Follow me so far? Good.

The best protection against any of these dangerous real estate analogies is a good, strong horse whip, and some sort of tough, thick leather gloves - the type that a falconer wears would work just fine.

Anyway, in the real world, the whip and the gloves are an analogy for a good, smart lawyer - or team of lawyers. Lucky for me, I happen to be renting an apartment with that pair of gloves and a whip. That’s right. Jaimi’s a lawyer. And a smart one at that.

When she wrote “Occupation: Attorney” on the rental application, it’s the same as writing “Don’t fuck with us. We will destroy you.” Although, admittedly, if you were to actually write that, your application would have a good chance of being rejected.

As expected, our application was approved in two flicks of a lamb’s tail - to borrow a commonly used farming expression.

Then it was time to review and sign the lease. Jaimi read it over, modified the lease to her liking, and sent the marked up version back to the management company.

The changes, apparently, were none too subtle:

1) Instead of us paying the rent to the management company, they will pay the rent to us.

2) Upon signing, we will not only own the apartment, but also own the people who currently live in the building - in perpetuity. Let me be clear, these are NOT indentured servants.

3) Fresh rose petals will cover all hallway floors leading from the elevators and stairwells to our apartment door.

4) The neighbor upstairs will pay for our internet, the neighbor downstairs will pay for our heat and hot water, and the neighbor in the adjacent apartment will pay for our newspaper.

5) No dogs allowed? Wrong. Dogs AND monkeys allowed and encouraged.

6) Our apartment will NOT be subject to state or federal laws and regulations pertaining to copyright and patent infringement. We WILL be able to produce high quality bootlegs of current first-run movies and sell them from an old card table set up in front of the building.


The list of changes went on from there to include a clause about installation of a Skee-ball lane in the basement, and a handball court on the roof.

Suffice it to say, the revisions were all rejected.

The original lease was happily signed by all parties involved. And as you may have guessed already - but for the benefit of those not familiar with smart ass-ery or sarcasm - the above changes merely existed in my imagination, and were never really proposed.

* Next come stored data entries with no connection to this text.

Relaxed structures from a DFT study of a single Ir adatom on Ir(111) with Ti in a quarter of its top layer

They can include metastable forms and reference structures, such as a clean host or a free molecule. Learned potentials proposed many of the starting structures, and made any amorphous part.

A clean slab (Ir60Ti4), relaxed in r2SCAN+rVV10 with the first 32 atoms held:
64
Lattice="10.8442 0 0 5.4221 9.3913 0 0 0 22.1" pbc="T T F"
Ir 1.355 0.783 2
Ir 4.067 0.783 2
Ir 6.778 0.783 2
Ir 9.489 0.783 2
Ir 2.711 3.13 2
Ir 5.422 3.13 2
Ir 8.133 3.13 2
Ir 10.844 3.13 2
Ir 4.067 5.478 2
Ir 6.778 5.478 2
Ir 9.489 5.478 2
Ir 12.2 5.478 2
Ir 5.422 7.826 2
Ir 8.133 7.826 2
Ir 10.844 7.826 2
Ir 13.555 7.826 2
Ir 2.711 1.565 4.214
Ir 5.422 1.565 4.214
Ir 8.133 1.565 4.214
Ir 10.844 1.565 4.214
Ir 4.067 3.913 4.214
Ir 6.778 3.913 4.214
Ir 9.489 3.913 4.214
Ir 12.2 3.913 4.214
Ir 5.422 6.261 4.214
Ir 8.133 6.261 4.214
Ir 10.844 6.261 4.214
Ir 13.555 6.261 4.214
Ir 6.778 8.609 4.214
Ir 9.489 8.609 4.214
Ir 12.2 8.609 4.214
Ir 14.911 8.609 4.214
Ir 0.007 0.004 6.417
Ir 2.704 0.004 6.417
Ir 5.429 0.004 6.417
Ir 8.126 0.004 6.417
Ir 1.355 2.339 6.417
Ir 4.067 2.348 6.437
Ir 6.778 2.339 6.417
Ir 9.489 2.348 6.437
Ir 2.719 4.7 6.417
Ir 5.415 4.7 6.417
Ir 8.141 4.7 6.417
Ir 10.837 4.7 6.417
Ir 4.067 7.035 6.417
Ir 6.778 7.043 6.437
Ir 9.489 7.035 6.417
Ir 12.2 7.043 6.437
Ir 4.067 0.806 8.571
Ir 9.489 0.806 8.571
Ir 2.731 3.119 8.571
Ir 5.402 3.119 8.571
Ir 8.153 3.119 8.571
Ir 10.824 3.119 8.571
Ir 6.778 5.502 8.571
Ir 12.2 5.502 8.571
Ir 5.442 7.814 8.571
Ir 8.113 7.814 8.571
Ir 10.864 7.814 8.571
Ir 13.535 7.814 8.571
Ti 1.355 0.783 8.672
Ti 6.778 0.783 8.672
Ti 4.067 5.478 8.672
Ti 9.489 5.478 8.672

A clean slab (Ir60Ti4), relaxed in PBEsol with the first 32 atoms held:
64
Lattice="10.834 0 0 5.417 9.3825 0 0 0 22.0792" pbc="T T F"
Ir 1.354 0.782 1.998
Ir 4.063 0.782 1.998
Ir 6.771 0.782 1.998
Ir 9.48 0.782 1.998
Ir 2.708 3.127 1.998
Ir 5.417 3.127 1.998
Ir 8.126 3.127 1.998
Ir 10.834 3.127 1.998
Ir 4.063 5.473 1.998
Ir 6.771 5.473 1.998
Ir 9.48 5.473 1.998
Ir 12.188 5.473 1.998
Ir 5.417 7.819 1.998
Ir 8.126 7.819 1.998
Ir 10.834 7.819 1.998
Ir 13.543 7.819 1.998
Ir 2.708 1.564 4.21
Ir 5.417 1.564 4.21
Ir 8.126 1.564 4.21
Ir 10.834 1.564 4.21
Ir 4.063 3.909 4.21
Ir 6.771 3.909 4.21
Ir 9.48 3.909 4.21
Ir 12.188 3.909 4.21
Ir 5.417 6.255 4.21
Ir 8.126 6.255 4.21
Ir 10.834 6.255 4.21
Ir 13.543 6.255 4.21
Ir 6.771 8.601 4.21
Ir 9.48 8.601 4.21
Ir 12.188 8.601 4.21
Ir 14.897 8.601 4.21
Ir 0.008 0.005 6.409
Ir 2.7 0.005 6.409
Ir 5.425 0.005 6.409
Ir 8.117 0.005 6.409
Ir 1.354 2.336 6.409
Ir 4.063 2.346 6.427
Ir 6.771 2.336 6.409
Ir 9.48 2.346 6.427
Ir 2.717 4.696 6.409
Ir 5.409 4.696 6.409
Ir 8.134 4.696 6.409
Ir 10.826 4.696 6.409
Ir 4.063 7.028 6.409
Ir 6.771 7.037 6.427
Ir 9.48 7.028 6.409
Ir 12.188 7.037 6.427
Ir 4.063 0.803 8.559
Ir 9.48 0.803 8.559
Ir 2.727 3.117 8.559
Ir 5.399 3.117 8.559
Ir 8.144 3.117 8.559
Ir 10.816 3.117 8.559
Ir 6.771 5.494 8.559
Ir 12.188 5.494 8.559
Ir 5.435 7.808 8.559
Ir 8.107 7.808 8.559
Ir 10.852 7.808 8.559
Ir 13.524 7.808 8.559
Ti 1.354 0.782 8.656
Ti 6.771 0.782 8.656
Ti 4.063 5.473 8.656
Ti 9.48 5.473 8.656

A clean slab (Ir60Ti4), relaxed in RPBE with the first 32 atoms held:
64
Lattice="10.9924 0 0 5.4962 9.5197 0 0 0 22.4021" pbc="T T F"
Ir 1.374 0.793 2.027
Ir 4.122 0.793 2.027
Ir 6.87 0.793 2.027
Ir 9.618 0.793 2.027
Ir 2.748 3.173 2.027
Ir 5.496 3.173 2.027
Ir 8.244 3.173 2.027
Ir 10.992 3.173 2.027
Ir 4.122 5.553 2.027
Ir 6.87 5.553 2.027
Ir 9.618 5.553 2.027
Ir 12.366 5.553 2.027
Ir 5.496 7.933 2.027
Ir 8.244 7.933 2.027
Ir 10.992 7.933 2.027
Ir 13.741 7.933 2.027
Ir 2.748 1.587 4.271
Ir 5.496 1.587 4.271
Ir 8.244 1.587 4.271
Ir 10.992 1.587 4.271
Ir 4.122 3.967 4.271
Ir 6.87 3.967 4.271
Ir 9.618 3.967 4.271
Ir 12.367 3.967 4.271
Ir 5.496 6.346 4.271
Ir 8.244 6.346 4.271
Ir 10.992 6.346 4.271
Ir 13.741 6.346 4.271
Ir 6.87 8.726 4.271
Ir 9.618 8.726 4.271
Ir 12.366 8.726 4.271
Ir 15.115 8.726 4.271
Ir 0.009 0.005 6.502
Ir 2.739 0.005 6.502
Ir 5.505 0.005 6.502
Ir 8.236 0.005 6.502
Ir 1.374 2.37 6.502
Ir 4.122 2.38 6.521
Ir 6.87 2.37 6.502
Ir 9.618 2.38 6.521
Ir 2.757 4.765 6.502
Ir 5.487 4.765 6.502
Ir 8.253 4.765 6.502
Ir 10.984 4.765 6.502
Ir 4.122 7.13 6.502
Ir 6.87 7.14 6.521
Ir 9.618 7.13 6.502
Ir 12.367 7.14 6.521
Ir 4.122 0.816 8.686
Ir 9.618 0.816 8.686
Ir 2.768 3.162 8.686
Ir 5.477 3.162 8.686
Ir 8.264 3.162 8.686
Ir 10.973 3.162 8.686
Ir 6.87 5.576 8.686
Ir 12.366 5.576 8.686
Ir 5.516 7.922 8.686
Ir 8.225 7.922 8.686
Ir 11.012 7.922 8.686
Ir 13.721 7.922 8.686
Ti 1.374 0.793 8.775
Ti 6.87 0.793 8.775
Ti 4.122 5.553 8.775
Ti 9.618 5.553 8.775

Relaxed structures: Fm-3m Pt(100) on P4/mmm TiAl(001)

5 cells of Pt(100) on 5 of TiAl(001), with [03-1] along [120]; the film is strained by +0.8% and +0.8% in the plane and −1.3% along its normal. The learned potential PET-MAD placed the film on the substrate, for up to three pairs of terminations. DFT then relaxed up to 6 Å on each side of the interface, with the rest of the substrate held and the rest of the film rigid, and the same atoms of each slab alone.

The interface (Al15Pt30Ti15), relaxed in r2SCAN+rVV10:
60
Lattice="2.8062 5.6124 0 -5.6124 2.8062 0 0 0 35.84" pbc="T T F"
Al -1.406 1.404 7.025
Al -4.212 4.21 7.025
Al -1.406 4.21 7.025
Al 1.4 4.21 7.025
Al -1.406 7.016 7.025
Ti -0.001 0 8.937
Ti -2.808 2.806 8.937
Ti -0.001 2.806 8.937
Ti -2.808 5.612 8.937
Ti -0.002 5.612 8.937
Al -1.405 1.403 10.976
Al -4.211 4.209 10.976
Al -1.405 4.209 10.976
Al 1.402 4.209 10.976
Al -1.405 7.015 10.976
Ti 0.001 0.005 13.006
Ti -2.795 2.814 12.966
Ti -0.015 2.798 12.966
Ti -2.811 5.607 13.006
Ti -0.002 5.612 13.007
Al -1.412 1.461 15.043
Al -4.212 4.209 15.024
Al -1.397 4.151 15.042
Al 1.35 4.161 14.969
Al -1.354 7.063 14.968
Ti 2.717 5.518 16.878
Ti -0.001 5.613 16.931
Ti -2.72 5.703 16.876
Ti -2.975 2.947 17.25
Ti 0.163 2.666 17.255
Pt 0.912 4.493 18.964
Pt -0.937 6.74 18.957
Pt 0.28 0.631 19.141
Pt -3.112 4.989 19.139
Pt -1.413 2.81 19.186
Pt 0.57 2.562 21.149
Pt -3.4 3.058 21.148
Pt -1.123 4.79 21.088
Pt 1.1 6.442 21.088
Pt -2.817 7.019 21.093
Pt 0.257 0.564 23.066
Pt -1.415 2.81 23.059
Pt 0.827 4.504 23.057
Pt -3.085 5.055 23.066
Pt -0.849 6.729 23.056
Pt 0.55 2.529 24.98
Pt -3.378 3.09 24.98
Pt -1.133 4.774 24.98
Pt 1.111 6.458 24.98
Pt -2.817 7.019 24.98
Pt 0.271 0.564 26.914
Pt -1.413 2.809 26.914
Pt 0.832 4.493 26.914
Pt -3.097 5.054 26.914
Pt -0.852 6.738 26.914
Pt 0.55 2.529 28.8
Pt -3.378 3.09 28.8
Pt -1.133 4.774 28.8
Pt 1.112 6.457 28.8
Pt -2.817 7.019 28.8

The strained slab of Fm-3m Pt(100) alone (Pt30), relaxed in r2SCAN+rVV10:
30
Lattice="2.8062 5.6124 0 -5.6124 2.8062 0 0 0 23.04" pbc="T T F"
Pt 0.269 0.565 6.735
Pt -1.416 2.809 6.737
Pt 0.829 4.493 6.735
Pt -3.101 5.053 6.734
Pt -0.854 6.737 6.736
Pt 0.547 2.528 8.62
Pt -3.38 3.087 8.62
Pt -1.136 4.772 8.619
Pt 1.109 6.455 8.619
Pt -2.82 7.017 8.618
Pt 0.265 0.562 10.554
Pt -1.419 2.807 10.554
Pt 0.826 4.492 10.553
Pt -3.102 5.052 10.554
Pt -0.857 6.735 10.553
Pt 0.547 2.528 12.486
Pt -3.381 3.089 12.486
Pt -1.136 4.773 12.486
Pt 1.108 6.456 12.486
Pt -2.82 7.018 12.486
Pt 0.268 0.562 14.421
Pt -1.416 2.807 14.421
Pt 0.829 4.491 14.421
Pt -3.1 5.052 14.421
Pt -0.855 6.736 14.421
Pt 0.547 2.527 16.306
Pt -3.381 3.088 16.306
Pt -1.136 4.772 16.306
Pt 1.109 6.456 16.306
Pt -2.82 7.017 16.306

The interface (Al15Pt30Ti15), relaxed in r2SCAN+rVV10:
60
Lattice="2.8062 5.6124 0 -5.6124 2.8062 0 0 0 35.84" pbc="T T F"
Ti -2.811 2.805 7.043
Ti -0.005 2.805 7.043
Ti -2.811 5.611 7.043
Ti -0.005 5.611 7.043
Ti 2.801 5.611 7.043
Al -1.404 1.406 8.963
Al -4.211 4.212 8.963
Al -1.404 4.212 8.963
Al 1.402 4.212 8.963
Al -1.404 7.018 8.963
Ti -0.001 0 10.981
Ti -2.808 2.806 10.981
Ti -0.001 2.806 10.981
Ti -2.808 5.612 10.981
Ti -0.001 5.612 10.981
Al -1.407 1.406 12.987
Al -4.207 4.207 12.987
Al -1.407 4.206 12.987
Al 1.402 4.21 12.975
Al -1.401 7.019 12.987
Ti 0.026 2.805 15
Ti -2.806 5.64 15.001
Ti -0.003 5.586 15
Ti 2.779 5.615 15.001
Ti -2.808 2.808 15.052
Al -1.385 1.476 16.993
Al -4.232 4.138 16.999
Al -1.475 4.23 16.996
Al -1.33 6.996 16.996
Al 1.406 4.212 17.389
Pt -2.803 2.811 18.691
Pt 1.076 2.296 19.149
Pt -0.513 4.551 19.145
Pt 1.745 6.138 19.146
Pt -2.283 6.689 19.15
Pt -0.883 2.533 21.075
Pt -4.718 3.096 21.077
Pt -2.518 4.732 21.076
Pt -0.275 6.509 21.075
Pt 1.408 4.219 21.152
Pt -1.111 0.576 23.027
Pt 1.122 2.248 23.027
Pt -2.8 2.815 23.037
Pt -0.562 4.504 23.027
Pt -2.233 6.738 23.027
Pt -0.837 2.534 24.942
Pt -4.765 3.095 24.942
Pt 1.408 4.218 24.942
Pt -2.52 4.779 24.942
Pt -0.275 6.463 24.942
Pt -1.116 0.569 26.876
Pt -2.8 2.814 26.876
Pt -0.555 4.497 26.876
Pt -4.484 5.059 26.876
Pt -2.239 6.742 26.876
Pt -0.837 2.534 28.762
Pt -4.765 3.095 28.762
Pt 1.408 4.217 28.762
Pt -2.52 4.778 28.762
Pt -0.275 6.462 28.762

I’m not the lawyer, after all.

The point of all this, of course, is to let you know that we got an apartment. And it’s exactly the one we wanted, and I can’t wait to move in and decorate the place like a medieval castle.

The process went pretty smoothly - because they were scared of Jaimi’s mad lawyering skillz. We’re both excited for the big move at the end of March.

Updates to follow.

2 comments:

Anonymous said...

God? Where's your new apartment? I can only assume that a deep fat fryer comes standard. And a fermenter. What about a dock? Seriously, what it do?

BTW - I'm dating Kenny George...he's very tall.

The Mill said...

Son, the apt. is in DUMBO, basically within spitting distance of the BQE. It features exposed brick, stainless steel fridge and no bathroom.